Illustration by Gabrielle Conlon


This year has not been an easy one. Or the year before that, or the year before that one.

Every few months, I make a pact with myself to become a better person. (The theory being if I become a better person, I’ll have a better life.) A person who is more confident, who works harder, and who is kinder to others. But I have not been very kind to myself, and I am facing the consequences of my own self-destruction.

Becoming brand new, something bigger than myself has been my biggest focus. Why are other people my age doing things I’m not doing? Why do I feel so far behind on my goals? Why am I not enough for myself?

What I have learned recently is that everything really starts at the core. I have been reaching for goals unattainable to me because I did not see about myself first. I am learning to slow down my self-hatred and need for a very narrow kind of progress to say to myself: Are you okay? Are you grounded? Is everything okay inside?

And nothing has been okay inside for a long time.

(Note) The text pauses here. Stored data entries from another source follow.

{"compound": "CaZnTaN3", "space_group": "Cc", "method": "ML-hybrid DFT (HSE06)", "ε(0)": 12}
{"compound": "rhombohedral LiNbO3", "space_group": "R-3, no. 148", "system": "Mg substitutional on Li, growth conditions giving the lowest defect formation energy", "method": "ML-r2SCAN with HSE06 band edges", "remark": "further charges may be stable", "formation energy ΔE_f with the Fermi level at the center of the bandgap [eV]": -1.1}
{"compound": "glassy CoNbTa (atomic ratio Co:Nb:Ta = 77:16:7)", "method": "ML-DFT (r2SCAN)", "remark": "a learned potential made the glass", "formation energy E_f [eV per atom]": 0.1}
{"compound": "triclinic Li2Ca2Ge5O13", "space_group": "P-1, no. 2", "method": "ML-DFT (r2SCAN)", "B_0 [GPa]": 69}
{"compound": "monoclinic La3Ru2Al2", "space_group": "P21/m, no. 11", "system": "(1 0 2) slab", "method": "ML-RPBE", "DFT-RPBE CO adsorption energy [eV]": -2.1}
{"compound": "amorphous YTaO4 on GaN", "method": "ML-r2SCAN with hybrid band edges", "remark": "a learned potential made the glass; this method failed a lab check", "conduction band discontinuity (YTaO4 minus GaN) [eV]": 1.6}
{"compound": "bilayer of MoCl2", "method": "ML-r2SCAN+rVV10", "remark": "this method failed a lab check", "reversible work of separation per unit interface area [J/m²]": 0.21}
{"compound": "cubic N2O4", "space_group": "Im-3, no. 204", "method": "ML-r2SCAN+U", "formation enthalpy [eV per atom]": -0.2}
{"compound": "ZnSnNP", "space_group": "I212121", "method": "ML-r2SCAN+rVV10", "average lattice thermal conductivity κ_L at 300 K without isotope scattering (Boltzmann transport equation, r2SCAN) [W m-1 K-1]": 31}
{"compound": "Ge2SeCl2", "space_group": "P-31m", "method": "ML-r2SCAN+rVV10", "formation enthalpy [eV per atom]": -0.6}
{"compound": "cubic HfTiMn4", "space_group": "F-43m, no. 216", "method": "ML-PBEsol+SOC", "intrinsic resistivity at 300 K [μΩ cm]": 67}
{"compound": "ZrO2(−111) (baddeleyite type)–Cu3Au(111) interface", "method": "ML-r2SCAN+rVV10 with HSE06 band edges", "E_c − E_F at the interface [eV]": 1.6}
{"compound": "HS2IO8", "space_group": "P21/c", "method": "ML-r2SCAN+rVV10", "formation enthalpy [eV per atom]": -1.0}
{"compound": "Ag(111) on TiO2-ended SrTiO3(001) (cubic perovskite structure)", "method": "ML-r2SCAN+rVV10 with HSE06 band edges", "E_c − E_F at the interface [eV]": 0.3}
{"compound": "cubic ScHfCoRu", "space_group": "F-43m, no. 216", "system": "(1 1 1) slab", "method": "ML-DFT (r2SCAN)", "vacuum work function [eV]": 3.5}
{"compound": "Pd2BiSe6", "space_group": "P42/mnm", "method": "ML-DFT (r2SCAN)", "G-modulus [GPa]": 20}
{"compound": "MnGe2O4", "space_group": "I-42m", "method": "ML-r2SCAN+rVV10", "average linear thermal expansion coefficient at 300 K [×10⁻⁶ K⁻¹]": 6}
{"compound": "triclinic Fr5Cd21H4I36Cl", "space_group": "P-1, no. 2", "method": "ML-hybrid DFT (HSE06)", "estimated energy gap [eV]": 2.7}
{"compound": "orthorhombic SrGeOSe2", "space_group": "P212121, no. 19", "system": "(0 0 1) slab", "method": "ML-DFT (r2SCAN)", "IP [eV]": 5.5}
{"compound": "rhombohedral TbAg2Ga", "space_group": "R3m, no. 160", "method": "ML-DFT (r2SCAN)", "B_0 [GPa]": 85}
{"compound": "tetragonal SrSO4", "space_group": "I41/amd, no. 141", "system": "(0 0 1) slab", "method": "ML-DFT (r2SCAN)", "E_surf [J/m²]": 0.4}
{"compound": "junction between InGaAs (In content 62.5%) and Al0.625Ga0.375As0.5Sb0.5 grown on InP(001)", "method": "ML-HSE06+SOC", "remark": "this method failed a lab check", "VBO (In0.625Ga0.375As − Al0.625Ga0.375As0.5Sb0.5) [eV]": -0.1}
{"compound": "K2SrScCrIn4O10", "space_group": "P3", "method": "ML-DFT (r2SCAN)", "B_0 [GPa]": 100}
{"compound": "P–Ta–Nb–O glass (17.1 at.% P, 9.4 at.% Ta, 2 at.% Nb and 71.4 at.% O)", "method": "ML-r2SCAN+rVV10", "remark": "a learned potential made the glass", "formation energy E_f [eV per atom]": -2.6}
{"compound": "V3Sn/O-terminated diamond(100) contact", "method": "ML-r2SCAN with HSE06 band edges", "remark": "this method failed a lab check", "E_c − E_F at the interface [eV]": 2.9}
{"compound": "ZrGe2 on AlGaN2(000-1)", "method": "ML-r2SCAN with HSE06 band edges", "remark": "this method failed a lab check", "E_c − E_F at the interface [eV]": 2.1}
{"compound": "Pb(100) [Fm-3m] on SnS(100) [Pnma]", "method": "ML-r2SCAN+rVV10 with HSE06 band edges", "remark": "this method failed a lab check", "E_c − E_F at the interface [eV]": 0.4}
{"compound": "tetragonal CaTaB", "space_group": "P4/nmm, no. 129", "method": "ML-DFT (r2SCAN)", "B_0 [GPa]": 58}
{"compound": "triclinic Al3Ga3Rh2O12", "space_group": "P-1, no. 2", "method": "ML-hybrid DFT (HSE06)", "clamped-ion dielectric permittivity ε(∞)": 3.9}
{"compound": "B-type pentoxide-structured Nb2O5(110)–Re(0001) interface", "method": "ML-r2SCAN+rVV10", "remark": "this method failed a lab check", "interfacial cleavage energy [J/m²]": 1.5}
{"compound": "monoclinic Sr21Sm2P9O45", "space_group": "P2/m, no. 10", "method": "ML-hybrid DFT (HSE06)", "remark": "4f levels left out", "estimated energy gap [eV]": 0.4}
{"compound": "junction between In0.5Al0.3125Ga0.1875As and GaAs grown on Al0.9375Ga0.0625As(001)", "method": "ML-HSE06+SOC", "remark": "this method failed a lab check", "CBO (GaAs − In0.5Al0.3125Ga0.1875As) [eV]": 0.1}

I’ve started to call my process of setting goals I’m not ready for as “The Brand New Syndrome.” Since giving the process a name, I’ve seen it in my everyday life. I started to exercise to lose weight, but I still felt terrible about myself. I realized I would still pick apart my body even if I reached a lower weight. The same thing happened with makeup and social media–I realized I felt confident momentarily posing for selfies but felt really ugly in real life. Every time I’ve scored a new job, I’ve still felt like something in my life was missing. What was wrong–and why were these great things I was participating in not solving my sadness?

As most readers and friends know already, I have depression (among other mental illnesses). Even after being aware of my illnesses, I really tried to avoid all my internal traumas and issues in hopes that functioning as a “normal” person would make me feel better. The reality was that I was running away from the responsibility of really taking care of myself.

Every house is built only because it has a good foundation. I kept crumbling constantly because each time I tried to build myself up, I neglected the foundation. As mundane and boring as it might be, the foundation of a house needs to be done properly for the rest of the house to thrive.  

Obviously “The Brand New Syndrome” won’t apply to just those affected by mental illness. Someone reading this is neglecting themselves in an attempt to be brand new. What is it you are avoiding? Don’t you think you deserve better than the foundation you’ve laid?